I’m not saying a film shouldn’t explain what is happening or how certain elements fit into each other, but the beginning of Resurrections suggests a deep dissection of not only The Matrix, but the entertainment industry as a whole only to give way to overly expository scenes where all of the mystery is destroyed in front of you. A few questions remain by the end, but a lot of them are given thorough explanations, and it kind of ruins the fun.
I can’t believe I’d made it this far into the review without mentioning action, but this is perhaps the weakest overall element to Resurrections. Again, how the hell could a new Matrix top the original, but nothing here even really attempts to. You won’t have callbacks to the bank heist or gratuitous usage of slow-motion or even a massive battle against a crowd of agents. All of the sequences here are unique from The Matrix, but also kind of perfunctory.

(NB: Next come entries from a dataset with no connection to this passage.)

First-principles data

Sr₂TiMnO₆ (strontium titanium manganese oxide) [P4/mmm] by CHGNet 0.3.0 (machine-learned potential) (remark: not the ground state; without LO-TO splitting) -> ω_max(Γ) 592 cm-1
Mo by GGA-PBEsol -> elastic stiffness constant C44 107.2 GPa [measured: C44 109 GPa (single crystal, 293 K)]
ordered Ge₀.₁₂₅Si₀.₈₇₅ [R3m] by DFT-LDA -> cell volume per atom 20.3 Å3/atom
rocksalt ScS [Fm3̄m], under biaxial strain of +1.5% in the (111) plane by GGA-PBE -> softest optical mode frequency at q = 0 (negative if unstable) 297.6 cm-1
C15 NbCr2 [Fd-3m], -1% biaxial strain in the (111) plane by PET-OMat-S (machine-learned potential) -> strain energy 2.345 meV per atom, direction-averaged in-plane stress σip (positive for tension) -2.745 GPa
calcite-type InBO₃ [R3̄c] by GGA-PBE -> cell parameter a 4.891 Å, c-axis lattice parameter 15.75 Å, volumetric mass density 5.302 g/cm³, average nearest-neighbor distance 1.548 Å [measured: a = 4.822, c = 15.438 Å (296 K, diffraction)]
NaCl-type HgS, relaxed from the rocksalt structure by r²SCAN (remark: doubtful: it includes the strain energy of another functional's geometry) -> E − E(Cmcm) -87.15 meV per atom
In3Ge [Fm-3m] by GGA-PBEsol (remark: doubtful) -> D(E) averaged from about 0.2 eV below to about 0.2 eV above EF 0.386 states/eV per atom
ordered Ge₀.₅Si₀.₅C [Pmm2] by GGA-PBEsol -> cell volume per atom 11.6 Å3/atom
Fe-Co-Pt-Ni compound FeCo₂PtNi₄ [P4̄m2] by RPBE -> D(E) averaged from about 0.2 eV below to about 0.2 eV above EF 1.106 states/eV per atom, spin polarization near EF -69.96 %, maximum local spin moment 2.820 μ_B
matlockite-type SrFCl, under biaxial strain of -2.4% in the (001) plane by revPBE -> me* 0.56 mₑ
AuP2SbSe6 [C2] by DFT-LDA (remark: doubtful) -> me* 0.69 mₑ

For certain, these scenes have all of the tension and narrative framings that great action movies use to get audiences to care about the people hitting each other. Where it falls apart is that the direction is just middle of the road. None of the choreography elevates the stakes from moment to moment and older actors like Reeves and Moss are too stiff to really sell things. The new crew feels better equipped to deal with the wirework, but even they don’t quite sell themselves as all-knowing martial arts experts.
The best analogy I can give is to another Reeves helmed series that has defined modern action cinema: John Wick. Reeves absolutely knows Kung Fu and would likely whoop my ass if I challenged him to a duel, but he’s never been super agile or flexible. What he can do is sell himself as a precise, deadly assassin that resorts to the deadliest of moves when forced into close quarters. John Wick plays to the strengths that Reeves has whereas The Matrix Resurrections wants him to be someone else.

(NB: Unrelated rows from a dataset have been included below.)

Computed values

crystal	space group	method	remark	enthalpy of formation [eV per atom]
CsRbThPbS4	P2/m	r2SCAN	-	-1.66
hexagonal Ni5In	P-62m, No. 189	PBEsol	-	-0.01
ScAlN2	R3m	TM	-	-1.41
A15 V3Pd	Pm-3n, No. 223	PET-OMAD-S (machine-learned potential)	-	-0.17
Ti4WCo3	P4/mmm	r²SCAN+rVV10	doubtful: a missing or small moment may come from starting with too little spin, or none	-0.20
Pb3CdSe4	C2/m	AM05	doubtful: it includes the strain energy of another functional's geometry	-0.51
CuAu2SbSe4	I-4	HSE06	-	-0.09
orthorhombic BaTl2Te4	Cccm, No. 66	r²SCAN+SOC	doubtful: it includes the strain energy of another functional's geometry	-0.73
Y2AgAl7	P-4m2	r²SCAN+SOC	doubtful: it includes the strain energy of another functional's geometry	-0.33
Pt5SiAs	P4/mmm	MACE-MPA-0 (machine-learned potential)	-	-0.27
tetragonal BaRuIrGe2	I-4m2, No. 119	SevenNet-0 (machine-learned potential)	-	-0.60
hexagonal ScZn2Al3	P6/mmm, No. 191	PBEsol	-	-0.12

Cd2SSe (space group I41/amd), at 2 GPa / vdW-DF2 / volume 23.7 Å^3/atom
Na2Li2CaP2 (space group R-3m, No. 166) / DFT (PBEsol) / static k value 15.9
Y6Zn2Al3In (space group I4mm, No. 107) / r2SCAN meta-GGA / ρ 5.025 g cm⁻³ / mean nearest-neighbour distance 3.110 Å / unit-cell parameter a 5.061 Å / cell length c 22.19 Å / mean interatomic distance between aluminum and its 8 nearest neighbouring atoms 3.154 Å / mean interatomic distance between indium and its 8 nearest neighbouring atoms 3.193 Å
Ge5SSe2Te2 (space group R3m, No. 160), -1% biaxial strain in the (0001) plane / r2SCAN meta-GGA / volume 24.7 Å^3/atom
La2PdZnAs2O2 (space group P-4m2, No. 115) / HSE06 hybrid DFT / bulk modulus K 79 GPa
MoPd2Zn (space group I4/mmm) / r2SCAN meta-GGA / volume 14.6 Å^3/atom
Pb3SnSe4 (space group Cmmm) / M05-2X / theoretical E_g^dir 2.405 eV
VIrSn (space group F-43m, No. 216) / r2SCAN meta-GGA (remark: without LO-TO splitting) / highest phonon wavenumber at q = 0 (without LO–TO splitting) 205 cm-1
TiPtRhZn (space group I-4m2), on the lattice of TiPtNiZn / HSE06 hybrid DFT / theoretical energy band gap 0.00 eV
GaAl2N2P (space group Cm, No. 8), +2.4% biaxial strain in the (100) plane / LAK / theoretical energy band gap 1.21 eV
Na2HPS4 (space group Cm) / HSE06 hybrid DFT / theoretical energy band gap 3.84 eV
Mg4Zn2In (space group R-3m, No. 166) / r2SCAN meta-GGA / ρ 3.925 g cm⁻³ / mean nearest-neighbour distance 2.784 Å / unit-cell parameter a 4.688 Å / cell length c 22.85 Å / average distance from the Zn site to its 11 nearest neighbors 2.990 Å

DFT results

Ag₄Ca₂GeSn₃ in Amm2 was studied in MS-PBEl (remark: doubtful: it includes the strain energy of another functional's geometry), where its energy of mixing from CaAg2Ge2 and CaAg2Sn2 in the I4/mmm structure equals 2.658 meV/atom.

It’s really only in the final action sequence that this movie introduces a concept that I haven’t quite seen before. Bodies begin falling from the sky in an effort to dive-bomb Neo and Trinity and it’s quite the spectacle. Everything else either feels mediocre or relies too heavily on past imagery to remain all that exciting. It works but plays second fiddle to a story that is more concerned with being meta than anything else.
With that concerted effort to be subversive, we also have a secondary cast that never quite feels fleshed out. Bugs is the only character I really remember and I’m not sure if it is down to writing or the fact that I really like Jessica Henwick. For a film nearly two and a half hours long, Resurrections completely rushes through introducing its new players to get back to Neo and Trinity. I understand the why, but it does result in moments where you simply have no idea who is on screen because they aren’t all that important.

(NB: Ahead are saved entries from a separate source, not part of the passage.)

Computed values

Q: What does DFT (r2SCAN) give for Sr3Ca12Mg (space group #123)?
A: The B0 is 17 GPa.

Task: estimate the DFT (r2SCAN) result for ZrNb2Sn (space group #63).
Answer: B0 139 GPa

Q: What does r2SCAN give for Sc2RhIr (Fm-3m)?
A: The states at the Fermi level is 0.27 per eV per atom.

That’s all to say that my final thoughts on the movie are kind of conflicted. I enjoyed it a lot, but where I was utterly captivated by the first hour of the movie, it eventually gave way to me feeling burnt out by the end. I’m happy Lana Wachowski swung for the fences and gave us what is probably her most sincere film to date, but I can’t help but wonder if some tightening up of loose elements wouldn’t have resulted in a film that could stand toe to toe with its legacy instead of simply living in the shadow of it.
Much like how Reloaded and Revolutions eventually got a second chance on life, though, I have a feeling that The Matrix Resurrections will one day have its time in the spotlight. It is incredibly bold to follow up The Matrix with a sequel that asks us, “Do you like how we all fucked up our own world?” I don’t feel happy at all, but I can’t help but also feel responsible for how shitty things have turned out.